By Richard Thomas
Few things symbolize Hungarian paprika-based food more than goulash, and I love Hungarian food. When I got my hands on some Bourbon Smoked Paprika from Bourbon Barrel Foods, a pot of beef goulash was the first thing that popped into my mind.
This is paprika smoked using old Woodford Reserve barrel staves, and if you like smoky paprika, this is the seasoning for you. As with the Bluegrass Soy Sauce, it’s so intensely flavorful that is a complete departure from your normal market shelf brand. In the case of using it for making goulash, the paprika provided as much smoke to the paprika as one might get from using liquid smoke for the same purpose.
1 1/2 lbs/750 g of stew beef, cut into cubes
1 oz/30 g/2 tbsp of flour
1 medium-sized onion, finely chopped
2 cloves of garlic, finely chopped
1 red and 1 green pepper, de-seeded and thinly sliced
1.5 oz/3 tbsp/45 ml of tomato sauce
1 15 oz can of chopped tomatoes or the equivalent in chopped, fresh tomatoes
3 tbsp Bourbon Smoked Paprika
2.5 oz/75 ml of white wine
10 oz/ 300 ml of beef stock
Coat the bottom of a saucepan in a thick layer of olive oil, then put your stew meat in and brown it. Sprinkle the beef with the flour and stir, until the cubes of beef are coated in oily flour. Put the flour-coated beef in a bowl and set aside.
Coat the saucepan with olive oil again, and put in the onion, garlic, and sliced peppers. If you are using fresh instead of canned tomatoes, put them in too. Fry until everything is softened.
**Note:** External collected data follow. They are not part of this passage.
{"compound": "gas-phase reaction Ge(NMe2)4 + H2O → Ge(NMe2)3(OH) + HNMe2", "method": "PBE0-D3(BJ)", "size of the imaginary frequency along the reaction coordinate at the transition state [1/cm]": 427, "RTS(O-H) for bond breaking [angstrom]": 1.335, "RTS(Ge-N) for bond breaking [angstrom]": 2.013, "length of the incipient N-H bond at the first-order saddle point [angstrom]": 1.150, "length of the incipient Ge-O bond at the first-order saddle point [angstrom]": 2.296}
| Crystal | Space group | System | Method | Result | lab value |
|---|---|---|---|---|---|
| L12 Ni3Fe | Pm-3m | +1.5% biaxial strain in the (111) plane | GGA-PBEsol | net moment 1.19 μB/atom | unstrained Ni3Fe (Cu3Au type, Pm-3m): saturation moment per atom 1.2 μB (ordered, approximate) |
| MoSi$_{2}$W$_{2}$ | P4/mbm | - | r2SCAN+SOC | volume 14.3 Å³/atom | - |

Compound, Space group, Method, Remark, Energy of formation [eV per atom]
ZrNbTiN3, P-3m1, SevenNet-l3i5 (machine-learned potential), -, -1.5
NiPt3, "Pmmm, No. 47", MACE-MPA-0 (machine-learned potential), -, 0.0
Sr2IrRuFe2Sn4, C222, DFT-HSE06, doubtful, -0.3
MgCdZn2Se4, I-42m, DFT-r2SCAN, -, -1.0
ordered Cd0.2Hg0.2Zn0.6S, "Imm2, No. 44", DFT-r2SCAN, -, -0.8
VIr3, Pmmn, DFT-HSE06, doubtful: it includes the strain energy of another functional's geometry, -0.5
PbSi3Ge4, "R3m, No. 160", DFT-PBEsol, -, 0.2
Rh2Cu3Al3, P-62m, DFT-r2SCAN, -, -0.5
Sr2AuSb, Fm-3m, AM05, -, -0.9
CaVO3, R-3c, DFT-HSE06, doubtful: it includes the strain energy of another functional's geometry, -2.8
Ag2CoAl3, "P4/mmm, No. 123", DFT-HSE06, -, -0.2
MgTaNi2, "P4/mmm, No. 123", DFT-PBEsol, -, -0.2
ordered Cd0.2Zn0.8S0.4Te0.6, "R3m, No. 160", r2SCAN+SOC, -, -0.7
ordered Hf0.5Ti1.5MoPt, "I4mm, No. 107", MACE-MPA-0 (machine-learned potential), -, -0.6
ordered CuSnAs1.5Sb0.5, "C2, No. 5", DFT-PBEsol, -, 0.0
Sr2MgZn, P4/mmm, PET-OMat-S (machine-learned potential), -, -0.1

Ta5NbSb2 (P-4m2), +2% biaxial strain in the (001) plane; LAK; density of states within about 0.2 eV of the Fermi level: 0.365 states/eV per atom; energy relative to the unstrained cell: 18.75 meV/atom; mean in-plane stress, positive in tension: 7.585 GPa
S4 Sn1 W1 (P2/m, #10); LDA (VWN) (remark: doubtful); density of states within about 0.2 eV of the Fermi level: 0.261 states/eV per atom
Al2 Cu1 Ta1 (I4/mmm, #139), on the lattice of TaTiAl2; WC; density of states within about 0.2 eV of the Fermi level: 1.197 states/eV per atom; mean Fermi velocity: 2.614 10⁵ m/s
HfTaN2 (P-6m2); LAK; density of states within about 0.2 eV of the Fermi level: 0.516 states/eV per atom; mean Fermi velocity: 3.299 10⁵ m/s
CdSnS3 (R3m), -1.5% uniaxial strain along [1-100]; PBE+D3(BJ); density of states within about 0.2 eV of the Fermi level: 0.246 states/eV per atom; energy relative to the unstrained cell: 0.808 meV/atom; uniaxial stress, positive in tension: -0.795 GPa
NbC (P-6m2); LDA; density of states within about 0.2 eV of the Fermi level: 0.790 states/eV per atom; mean Fermi velocity: 3.769 10⁵ m/s
WTiSSe3 (P3m1); PBE+D3(BJ); density of states within about 0.2 eV of the Fermi level: 0.283 states/eV per atom
Al2 As2 Li3 (C2/m, #12); LAK; density of states within about 0.2 eV of the Fermi level: 0.234 states/eV per atom
CrTaTe4 (P2/m); LAK; density of states within about 0.2 eV of the Fermi level: 0.233 states/eV per atom; spin polarisation near the Fermi level: -16.04 %; largest spin moment on one atom: 2.961 μB
Cu1 Mn2 Ni1 (R3m, #160), +3.6% shear strain between [0001] and [11-20]; r2SCAN; density of states within about 0.2 eV of the Fermi level: 1.188 states/eV per atom; mean Fermi velocity: 2.470 10⁵ m/s; energy relative to the unstrained cell: 3.380 meV/atom; shear stress: 2.817 GPa
WPCl (P-6m2), at 1 GPa; PBE+D3(BJ); density of states within about 0.2 eV of the Fermi level: 0.635 states/eV per atom
Hf1 S1 Te1 (P3m1, #156); r²SCAN+rVV10; density of states within about 0.2 eV of the Fermi level: 0.259 states/eV per atom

Put the beef back in and add the tomato sauce and Bourbon Smoked Paprika. Stir and cook for another two to three minutes.
Add the white wine and beef stock, add black pepper to taste, your canned tomatoes if you are going that route, and from here you can either cook on the stove top or bake the goulash. If you go for the stove top, keep everything in the same pot and simmer covered for 45 minutes, plus an extra 15 uncovered. If you go for the oven, transfer to an oven-safe pot and bake it covered for 90 minutes at 350F/175 C.
Serve on pasta or spaetzle with a sprinkling of parsley on top.